• _Problem to work on_
Nothing but the lines from the one with "states/eV per atom |" down to the one with "gap 2.0 eV |" should be returned, exactly and with both ends included, from the material below.

• _Exercise material_
::::
First-principles data

| Crystal | Symmetry | Case | Theory | E_surf [J/m2] |
|---|---|---|---|---|
| (131) beta-FeP4 surface | - | no spin | DFT-r2SCAN | 1.1 |
| (10-2) monoclinic RhTe3 surface | No. 14 | - | r2SCAN+rVV10 | 0.6 |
{"compound": "γ′-GaSe", "space_group": "R-3m", "system": "sheet, 2 layers", "measured": "GaSe (phase not stated): electron affinity 3.35 eV", "method": "rev-vdW-DF2", "electron affinity [eV]": 4.41}
{"compound": "rhombohedral Mg2Pb3S3Se2", "space_group": "R-3m", "system": "(11-20) slab, d_slab = 6.0 Å", "method": "EV93", "electron affinity [eV]": 3.59}
{"compound": "rhombohedral thallium arsenic selenide", "space_group": "R3m", "system": "(11-20) slab, d_slab = 4.9 Å", "method": "HSE06@PBE", "electron affinity [eV]": 2.50}
{"compound": "Al3PAs2", "space_group": "Imm2", "system": "(010) surface, 6.0 Å film", "method": "r2SCAN", "electron affinity [eV]": 5.01}
{"compound": "GeSSe", "space_group": "Pmm2", "system": "sheet, 3 layers", "method": "HISS", "remark": "doubtful", "electron affinity [eV]": 3.63}
{"compound": "monoclinic Zn2VO4", "space_group": "C2/m", "system": "(100) slab, d_slab = 5.1 Å", "method": "PBEsol", "electron affinity [eV]": 4.02}
{"compound": "orthorhombic potassium aurate(III)", "space_group": "Cmcm", "system": "(100) slab, d_slab = 4.3 Å", "method": "WC", "electron affinity [eV]": 1.83}
{"compound": "tetragonal Cu2ZnCl4", "space_group": "I-42m", "system": "(101) slab, d_slab = 9.5 Å", "method": "r2SCAN", "electron affinity [eV]": 3.59}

When the reaction [C6H13S]* + MoCl5 → Cl* + [C6H13S]MoCl4 at a full inhibitor layer of hexanethiol (bound by HexSH → C6H13S* + ½ H2; 6.1 per nm²), less one molecule per cell, on clean W(110) (at a gas pressure of 10 Pa, in a 1.48 nm² simulation cell) is calculated with transition-state theory on rev-vdW-DF2//r2SCAN+rVV10 (remark: not checked against measurements; each molecule is taken to wait as the bound ion; from a constrained structure, not a true saddle; the adsorbed precursor is ionized, so this holds only at about one per cell; the reference layer relaxed to a lower form; the top may be a constrained point on the way into the layer; with estimated vibrations), the log10 of the net rate per site in s⁻¹, ignoring competing reactions (250 °C) is -22.0, the log10 of the net rate per site in s⁻¹, ignoring competing reactions (400 °C) is -12.5 and the log10 of the net rate per site in s⁻¹, ignoring competing reactions (550 °C) is -6.4. When the reaction Ti(NMe2)4 → C8H23N4Ti* + H* (by C-H scission; Ti(NMe2)4 = tetrakis(dimethylamido)titanium) on clean Ru(0001) (at a gas pressure of 10 Pa, in a 1.01 nm² simulation cell) is calculated with transition-state theory on rev-vdW-DF2//r2SCAN+rVV10 (remark: this method missed its lab check on sticking probabilities; crowded by its periodic images), the log10 of the net rate per site in s⁻¹, ignoring competing reactions (150 °C) is 4.2, the log10 of the net rate per site in s⁻¹, ignoring competing reactions (250 °C) is 4.2, the log10 of the net rate per site in s⁻¹, ignoring competing reactions (350 °C) is 4.1 and the log10 of the net rate per site in s⁻¹, ignoring competing reactions (450 °C) is 4.1.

Computed values

Q: What does HISS give for Pb3O4 (space group Pbam)?
A: The calculated minimum vertical band gap is 3.102 eV and the hole conductivity effective mass (directional harmonic mean) is 0.640 m_0.

Task: estimate the HSE06@PBE result for the rubidium platinum sulfide Rb$_{2}$Pt$_{3}$S$_{4}$ (space group Fmmm) (-3% biaxial strain in (001), no Poisson relaxation).
Answer: calculated bandgap energy 2.3 eV

Q: What does optPBE-vdW give for V$_{11}$Mn intermetallic (space group Immm)?
A: The DOS within ~0.4 eV of E$_{F}$ is 1.499 states/eV per atom.

Task: estimate the PBEsol result for ZrPd4Au4 (space group I4/mmm).
Answer: DOS within ~0.2 eV of E$_{F}$ 0.268 states/eV per atom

Calculations on In-doped tetragonal (P42/nmc) HfO₂ with In on 6.25% of cation sites and compensating vacancies on 1.56% of O sites (epitaxially strained to the (111) plane of the polar phase at 0% biaxial strain, in its own lowest-energy orientation, single Hf₃₀In₂O₆₃ SQS) with r2SCAN+rVV10 (remark: the tetragonal cell is distorted, and is tetragonal only on average) yield an effective coordination number of In of 6.1, an average bond length lav of In of 2.186 Å, an effective coordination number of Hf of 6.7, an average bond length lav of Hf of 2.135 Å, an effective coordination number of O of 3.4 and an average bond length lav of O of 2.137 Å.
## ZrCuCsSe$_3$ (Cmcm, #63)
r2SCAN+rVV10 results
minimum optical vibrational frequency: 32 1/cm
highest Γ-point phonon frequency including LO–TO splitting: 248 1/cm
Simulation summary

| Compound | Space group | System | observed | Theory | Remark | Result |
|---|---|---|---|---|---|---|
| Li2O | Fm-3m, No. 225 | (111) in-plane biaxial strain of -0.8% | unstrained Li2O (Fm-3m): static permittivity 6 (at 7-15 GHz, before irradiation, microwave cavity perturbation) | DFT (PBEsol) | - | static permittivity 7 |
| hcp Ta | P63/mmc, No. 194 | - | Ta (P-421m): volume 18.44 Å³/atom (295 K, diffraction) | DFT (PBE) | - | volume 19 Å³/atom |
| MgY2NiCd | Cmmm | - | - | PET-OMat-S (machine-learned potential) | - | bulk modulus 56 GPa |
| Pb6Se5Te | P3m1, No. 156 | - | - | SevenNet-0 (machine-learned potential) | - | bulk modulus 27 GPa |
| LiZnH2 | P4/mmm, No. 123 | - | - | DFT (r2SCAN) | - | energy of formation 0.0 eV/atom |
| Mn5NiSnGe | Amm2, No. 38 | - | - | MACE-MPA-0 (machine-learned potential) | - | energy of formation 0.0 eV/atom |
| ScAlO3 | R3c, No. 161 | (0001) in-plane biaxial strain of +0.8% | unstrained ScAlO3 (Pnma): volume 9.30 Å³/atom (diffraction) | PET-MAD-S 1.6 (machine-learned potential) | - | volume 10 Å³/atom |
| In5PS4Cl2 | Amm2, No. 38 | - | - | LAK | - | mean electron mass 0.93 m_e |
| Cu2ZnHfS4 | I-4, No. 82 | - | - | PET-OMAD-S (machine-learned potential) | - | elastic constant C44 26.80 GPa; Poisson's ratio (Hill average) 0.391; longitudinal speed of sound in a polycrystal 4.490 km/s; transverse speed of sound in a polycrystal 1.903 km/s; elastic Debye temperature 239.2 K |
| ordered PtSn0.5Si0.5 | Pmn21, No. 31 | (001) in-plane biaxial strain of -2% | - | DFT (r2SCAN) | - | longest distance from Pt to its first shell of neighbours 2.992 Å; strain normal to the (001) plane 2.019 % |
| SnBi2Te4 | I-4m2, No. 119 | external pressure of 1 GPa | SnBi2Te4 (trigonal, R-3m) at ambient pressure: density 7.49 g/cm³ (calculated from lattice parameters) | DFT (PBE) | - | lattice constant a 6.273 Å; lattice constant c 12.44 Å; density 7.102 g/cm³; mean distance to the nearest neighbour 3.120 Å; shortest distance from Bi to its first shell of neighbours 3.115 Å; longest distance from Bi to its first shell of neighbours 3.150 Å |
| ordered ZrS1.5Se0.5 | P3m1, No. 156 | - | - | PBE+SOC | doubtful: the gap is so narrow that the bands may be inverted | mean electron mass 0.55 m_e |
| Fe4CoNi | Amm2, No. 38 | shear strain of +2.25% between the [010] and [100] directions | - | MACE-MPA-0 (machine-learned potential) | - | energy relative to the unstrained cell 2.414 meV/atom; shear stress 2.925 GPa |
| GeHfO4 | P21/m, No. 11 | -1.5% strain applied along the [100] axis | - | SevenNet-l3i5 (machine-learned potential) | doubtful | energy relative to the unstrained cell 0.896 meV/atom; uniaxial stress, positive in tension -0.932 GPa |
| ordered CuCl0.75Br0.25 | P3m1, No. 156 | -1.2% strain applied along the [1-100] axis | - | DFT (PBEsol) | doubtful | mean transverse strain 0.507 % |
| CdNdPd | P-62m, No. 189 | - | - | DFT (r2SCAN) | - | calculated band gap 0.0 eV |
| Ni3Cu3Sn2 | Amm2, No. 38 | ε_biax = +1.5% in the (001) plane, all other strains zero | - | DFT (PBEsol) | - | calculated band gap 0.0 eV |
| InF3 | R-3c | at 10 GPa | - | AM05 | without LO-TO splitting | top optical phonon 564 cm-1 |
| TiNb2TaSi4 | Pmm2, No. 25 | - | - | DFT (PBE) | - | volume 16 Å³/atom |
| Cd2Hg2S3Se | Cm, No. 8 | - | - | DFT (PBEsol) | - | volume 26 Å³/atom |
| MgGePb2N4 | Ama2 | - | - | DFT-LDA | - | density of states within about 0.4 eV of the Fermi level 0.271 states/eV per atom |
| zincblende InSb | - | (001) in-plane biaxial strain of +3% | - | PET-OMat-S (machine-learned potential) | - | lowest optical phonon at the zone centre (negative if imaginary) 154.6 cm⁻¹ |
| trigonal Se | P3221 | - | volume 26.10 Å³/atom (diffraction) | PET-OMAD-S+D3(BJ) (machine-learned potential) | doubtful: it relaxed to a cell whose proportions differ from the given one's by over 8% | volume 22 Å³/atom |
| Ga4Al2P5As | Cm, No. 8 | (001) in-plane biaxial strain of +1% | - | HSE06@PBE | - | calculated band gap 2.0 eV |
PBEsol predicts that MgSc14Hf (#123) has a mean density of states in a window of roughly ±0.4 eV centred on EF of 1.659 states/eV per atom. PBEsol gives the V_Te⁰ defect (site 2 of 3) in In4GaTe3Se2 (#8) (30-atom cell) a mean density of states in a window of roughly ±0.4 eV centred on EF of 0.358 states/eV per atom. EV93 predicts that the (100) Nb5Sn surface (#65) (4.6 Å film) has a mean density of states in a window of roughly ±0.2 eV centred on EF of 0.869 states/eV per atom. r²SCAN predicts that N substituting for As (site 3 of 6) in GaBAs2 (P3m1) (1 in 24) has a unit-cell parameter a of 3.726 angstrom, a c-axis length of 18.11 angstrom and a relative variation of the volume per atom of -0.327 %. HSE06 gives the V_C⁰ defect in Y2CSe (#194) (32-atom cell) a calculated ε(lowest unoccupied) − ε(highest occupied) of 0.000 eV. PBEsol predicts that the Lu_Sc defect (next to 6 Ga, 2 Mn and 6 Sc) in Sc6MnGa5 (#71) (1 in 12) (remark: doubtful: it relaxed to a cell whose proportions differ from the given one's by over 8%) has a mean density of states in a window of roughly ±0.4 eV centred on EF of 0.437 states/eV per atom. r2SCAN+rVV10 gives the V_H⁰ defect (site 2 of 3) in MnC6N6H8O2 (#12) (46-atom cell) an average outward relaxation of the first-neighbor shell around the defect of 0.062 angstrom and a maximum change in position of a host atom of 0.765 angstrom. WC gives K2SBr3Cl3 (#42) a formation energy per atom of -1.00 eV per atom.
::::
• _Your solution_
| MgGePb2N4 | Ama2 | - | - | DFT-LDA | - | density of states within about 0.4 eV of the Fermi level 0.271 states/eV per atom |
| zincblende InSb | - | (001) in-plane biaxial strain of +3% | - | PET-OMat-S (machine-learned potential) | - | lowest optical phonon at the zone centre (negative if imaginary) 154.6 cm⁻¹ |
| trigonal Se | P3221 | - | volume 26.10 Å³/atom (diffraction) | PET-OMAD-S+D3(BJ) (machine-learned potential) | doubtful: it relaxed to a cell whose proportions differ from the given one's by over 8% | volume 22 Å³/atom |
| Ga4Al2P5As | Cm, No. 8 | (001) in-plane biaxial strain of +1% | - | HSE06@PBE | - | calculated band gap 2.0 eV |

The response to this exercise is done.